WORK TO BE COMPLETED.
Beneath this task are records; print exactly the stretch of them from the line with "When the (010)" through the line with "We ran HISS+SOC", both ends included.

SOURCE INFORMATION.
---------------
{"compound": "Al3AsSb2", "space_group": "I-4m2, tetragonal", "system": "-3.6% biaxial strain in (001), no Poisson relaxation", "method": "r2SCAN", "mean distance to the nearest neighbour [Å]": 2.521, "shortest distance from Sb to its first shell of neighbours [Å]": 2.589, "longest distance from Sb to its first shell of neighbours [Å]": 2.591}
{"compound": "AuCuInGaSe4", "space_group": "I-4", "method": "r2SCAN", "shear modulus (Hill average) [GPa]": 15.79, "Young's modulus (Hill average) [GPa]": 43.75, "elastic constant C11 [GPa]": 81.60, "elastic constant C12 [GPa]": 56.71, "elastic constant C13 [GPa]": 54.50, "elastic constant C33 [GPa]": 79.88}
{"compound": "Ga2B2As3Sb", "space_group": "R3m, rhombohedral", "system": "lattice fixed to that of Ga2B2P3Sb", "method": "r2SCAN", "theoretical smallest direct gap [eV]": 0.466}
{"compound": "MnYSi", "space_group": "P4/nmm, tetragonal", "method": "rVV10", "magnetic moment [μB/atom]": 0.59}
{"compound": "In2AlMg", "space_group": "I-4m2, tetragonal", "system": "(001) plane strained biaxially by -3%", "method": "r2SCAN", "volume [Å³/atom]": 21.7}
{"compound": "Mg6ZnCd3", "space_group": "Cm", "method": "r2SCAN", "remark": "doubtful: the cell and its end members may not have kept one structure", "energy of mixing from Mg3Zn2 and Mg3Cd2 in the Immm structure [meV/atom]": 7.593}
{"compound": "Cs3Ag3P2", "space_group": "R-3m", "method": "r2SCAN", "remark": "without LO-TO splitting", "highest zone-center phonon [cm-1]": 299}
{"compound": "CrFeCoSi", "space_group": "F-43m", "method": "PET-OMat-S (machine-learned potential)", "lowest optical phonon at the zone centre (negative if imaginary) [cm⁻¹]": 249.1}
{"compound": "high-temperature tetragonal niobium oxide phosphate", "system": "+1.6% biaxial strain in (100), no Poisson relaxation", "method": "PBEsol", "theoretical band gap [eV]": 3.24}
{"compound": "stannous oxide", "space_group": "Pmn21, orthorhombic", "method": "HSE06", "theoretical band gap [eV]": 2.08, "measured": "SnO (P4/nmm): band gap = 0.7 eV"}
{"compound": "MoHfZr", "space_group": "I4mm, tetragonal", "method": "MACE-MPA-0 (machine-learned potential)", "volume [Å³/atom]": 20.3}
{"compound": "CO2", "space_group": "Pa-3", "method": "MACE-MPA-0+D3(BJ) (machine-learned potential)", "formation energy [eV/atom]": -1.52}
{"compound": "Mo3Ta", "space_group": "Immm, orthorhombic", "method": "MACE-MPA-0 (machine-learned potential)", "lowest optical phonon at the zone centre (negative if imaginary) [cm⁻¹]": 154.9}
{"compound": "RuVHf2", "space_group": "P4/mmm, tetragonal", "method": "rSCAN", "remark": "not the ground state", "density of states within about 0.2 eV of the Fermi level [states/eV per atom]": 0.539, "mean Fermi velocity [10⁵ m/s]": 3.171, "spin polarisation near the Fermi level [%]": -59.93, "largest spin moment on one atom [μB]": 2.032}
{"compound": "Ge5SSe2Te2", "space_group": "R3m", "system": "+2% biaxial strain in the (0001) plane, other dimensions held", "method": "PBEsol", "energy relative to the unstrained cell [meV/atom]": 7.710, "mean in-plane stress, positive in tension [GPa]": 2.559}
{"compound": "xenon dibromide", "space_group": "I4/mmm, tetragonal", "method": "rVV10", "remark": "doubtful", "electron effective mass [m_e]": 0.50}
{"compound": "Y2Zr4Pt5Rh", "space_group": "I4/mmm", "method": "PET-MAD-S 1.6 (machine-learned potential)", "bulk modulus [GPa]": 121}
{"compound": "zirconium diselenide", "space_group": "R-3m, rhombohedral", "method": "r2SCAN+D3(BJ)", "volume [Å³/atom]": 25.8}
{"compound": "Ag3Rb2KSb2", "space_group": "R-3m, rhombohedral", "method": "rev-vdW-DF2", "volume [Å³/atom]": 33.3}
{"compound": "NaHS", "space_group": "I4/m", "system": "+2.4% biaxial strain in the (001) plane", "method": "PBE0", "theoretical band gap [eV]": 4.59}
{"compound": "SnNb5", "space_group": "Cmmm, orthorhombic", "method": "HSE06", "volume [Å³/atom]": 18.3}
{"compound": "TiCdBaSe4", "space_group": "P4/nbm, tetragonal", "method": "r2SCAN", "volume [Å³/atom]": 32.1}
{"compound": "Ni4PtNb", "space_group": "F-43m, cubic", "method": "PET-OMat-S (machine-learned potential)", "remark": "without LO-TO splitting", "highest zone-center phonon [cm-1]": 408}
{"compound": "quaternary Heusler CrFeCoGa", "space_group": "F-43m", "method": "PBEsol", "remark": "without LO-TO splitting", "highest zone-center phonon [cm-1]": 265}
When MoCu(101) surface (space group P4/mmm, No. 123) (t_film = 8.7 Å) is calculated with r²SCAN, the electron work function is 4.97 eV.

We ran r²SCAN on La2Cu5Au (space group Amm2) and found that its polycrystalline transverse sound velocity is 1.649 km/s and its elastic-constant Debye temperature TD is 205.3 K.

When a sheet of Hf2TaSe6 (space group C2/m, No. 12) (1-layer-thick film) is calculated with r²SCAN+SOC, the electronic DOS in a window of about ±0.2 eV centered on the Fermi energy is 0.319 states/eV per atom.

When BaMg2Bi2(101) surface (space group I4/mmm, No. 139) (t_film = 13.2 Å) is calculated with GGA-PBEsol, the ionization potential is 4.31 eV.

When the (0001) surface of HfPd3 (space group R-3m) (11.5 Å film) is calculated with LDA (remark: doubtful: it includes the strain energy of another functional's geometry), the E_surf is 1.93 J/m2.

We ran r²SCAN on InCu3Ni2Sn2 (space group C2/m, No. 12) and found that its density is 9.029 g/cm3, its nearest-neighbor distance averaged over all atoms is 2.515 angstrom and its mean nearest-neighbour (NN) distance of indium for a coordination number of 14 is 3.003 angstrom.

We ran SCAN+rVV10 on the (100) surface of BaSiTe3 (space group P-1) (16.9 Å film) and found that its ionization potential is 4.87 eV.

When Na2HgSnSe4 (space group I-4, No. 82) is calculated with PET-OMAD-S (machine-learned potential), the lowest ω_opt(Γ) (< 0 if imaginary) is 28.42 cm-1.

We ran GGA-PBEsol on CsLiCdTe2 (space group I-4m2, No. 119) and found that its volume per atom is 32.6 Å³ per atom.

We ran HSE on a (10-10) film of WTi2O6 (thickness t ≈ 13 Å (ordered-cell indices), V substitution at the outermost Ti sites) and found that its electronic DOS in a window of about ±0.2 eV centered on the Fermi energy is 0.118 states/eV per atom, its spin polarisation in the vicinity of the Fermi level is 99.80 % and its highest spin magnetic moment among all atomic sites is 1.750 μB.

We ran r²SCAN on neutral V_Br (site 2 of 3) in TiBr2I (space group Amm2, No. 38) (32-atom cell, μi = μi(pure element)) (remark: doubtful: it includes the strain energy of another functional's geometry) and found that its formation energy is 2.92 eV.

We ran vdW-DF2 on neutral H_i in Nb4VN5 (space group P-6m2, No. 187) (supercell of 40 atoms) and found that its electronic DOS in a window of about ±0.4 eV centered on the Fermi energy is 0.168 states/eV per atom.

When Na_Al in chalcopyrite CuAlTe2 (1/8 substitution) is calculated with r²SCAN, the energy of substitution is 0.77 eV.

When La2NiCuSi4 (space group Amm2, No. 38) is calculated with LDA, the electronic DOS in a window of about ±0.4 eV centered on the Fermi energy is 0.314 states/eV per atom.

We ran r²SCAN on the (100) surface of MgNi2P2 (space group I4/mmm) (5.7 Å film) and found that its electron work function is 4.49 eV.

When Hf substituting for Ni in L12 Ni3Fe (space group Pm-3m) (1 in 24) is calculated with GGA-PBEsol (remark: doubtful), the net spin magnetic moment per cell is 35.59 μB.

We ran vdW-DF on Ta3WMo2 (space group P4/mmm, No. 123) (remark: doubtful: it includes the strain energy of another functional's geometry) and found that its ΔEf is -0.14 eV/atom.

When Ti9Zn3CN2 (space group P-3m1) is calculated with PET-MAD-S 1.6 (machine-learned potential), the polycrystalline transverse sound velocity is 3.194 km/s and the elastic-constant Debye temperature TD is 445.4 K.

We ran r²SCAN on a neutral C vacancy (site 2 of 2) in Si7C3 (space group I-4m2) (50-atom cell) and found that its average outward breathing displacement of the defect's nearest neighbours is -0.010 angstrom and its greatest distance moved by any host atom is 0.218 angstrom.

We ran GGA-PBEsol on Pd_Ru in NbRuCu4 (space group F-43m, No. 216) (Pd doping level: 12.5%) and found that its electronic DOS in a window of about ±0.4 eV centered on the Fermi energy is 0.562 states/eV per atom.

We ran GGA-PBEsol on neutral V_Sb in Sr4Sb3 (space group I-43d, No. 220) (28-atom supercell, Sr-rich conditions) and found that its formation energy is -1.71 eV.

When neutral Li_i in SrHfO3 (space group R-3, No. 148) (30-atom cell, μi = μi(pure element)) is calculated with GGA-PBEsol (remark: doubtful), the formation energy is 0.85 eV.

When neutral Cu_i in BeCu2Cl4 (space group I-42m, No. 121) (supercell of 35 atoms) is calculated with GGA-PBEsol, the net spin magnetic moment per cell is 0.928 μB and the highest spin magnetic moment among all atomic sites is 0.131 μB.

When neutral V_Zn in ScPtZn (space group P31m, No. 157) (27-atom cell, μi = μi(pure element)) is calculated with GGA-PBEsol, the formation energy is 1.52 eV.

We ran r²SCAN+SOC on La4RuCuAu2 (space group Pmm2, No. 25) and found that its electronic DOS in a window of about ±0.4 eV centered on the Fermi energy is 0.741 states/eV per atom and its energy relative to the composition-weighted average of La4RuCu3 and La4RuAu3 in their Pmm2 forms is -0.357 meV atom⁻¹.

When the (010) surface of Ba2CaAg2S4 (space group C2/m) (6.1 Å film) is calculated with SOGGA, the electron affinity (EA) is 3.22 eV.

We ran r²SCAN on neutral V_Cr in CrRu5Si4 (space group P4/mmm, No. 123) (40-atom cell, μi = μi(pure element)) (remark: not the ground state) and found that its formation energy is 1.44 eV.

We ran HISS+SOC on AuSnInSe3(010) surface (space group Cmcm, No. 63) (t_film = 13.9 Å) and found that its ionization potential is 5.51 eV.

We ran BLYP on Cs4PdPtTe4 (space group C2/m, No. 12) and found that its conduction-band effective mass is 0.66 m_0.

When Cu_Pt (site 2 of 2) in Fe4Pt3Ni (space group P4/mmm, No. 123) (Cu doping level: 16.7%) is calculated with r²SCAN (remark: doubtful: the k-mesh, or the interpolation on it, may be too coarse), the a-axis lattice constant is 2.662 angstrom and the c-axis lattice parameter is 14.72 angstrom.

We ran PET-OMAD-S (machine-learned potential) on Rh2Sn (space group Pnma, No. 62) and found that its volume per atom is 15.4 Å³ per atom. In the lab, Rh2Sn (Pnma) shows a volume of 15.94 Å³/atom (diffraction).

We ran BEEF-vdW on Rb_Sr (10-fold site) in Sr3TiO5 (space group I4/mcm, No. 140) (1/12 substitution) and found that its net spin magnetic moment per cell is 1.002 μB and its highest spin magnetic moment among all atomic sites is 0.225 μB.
---------------
SOLVED EXERCISE.
When the (010) surface of Ba2CaAg2S4 (space group C2/m) (6.1 Å film) is calculated with SOGGA, the electron affinity (EA) is 3.22 eV.

We ran r²SCAN on neutral V_Cr in CrRu5Si4 (space group P4/mmm, No. 123) (40-atom cell, μi = μi(pure element)) (remark: not the ground state) and found that its formation energy is 1.44 eV.

We ran HISS+SOC on AuSnInSe3(010) surface (space group Cmcm, No. 63) (t_film = 13.9 Å) and found that its ionization potential is 5.51 eV.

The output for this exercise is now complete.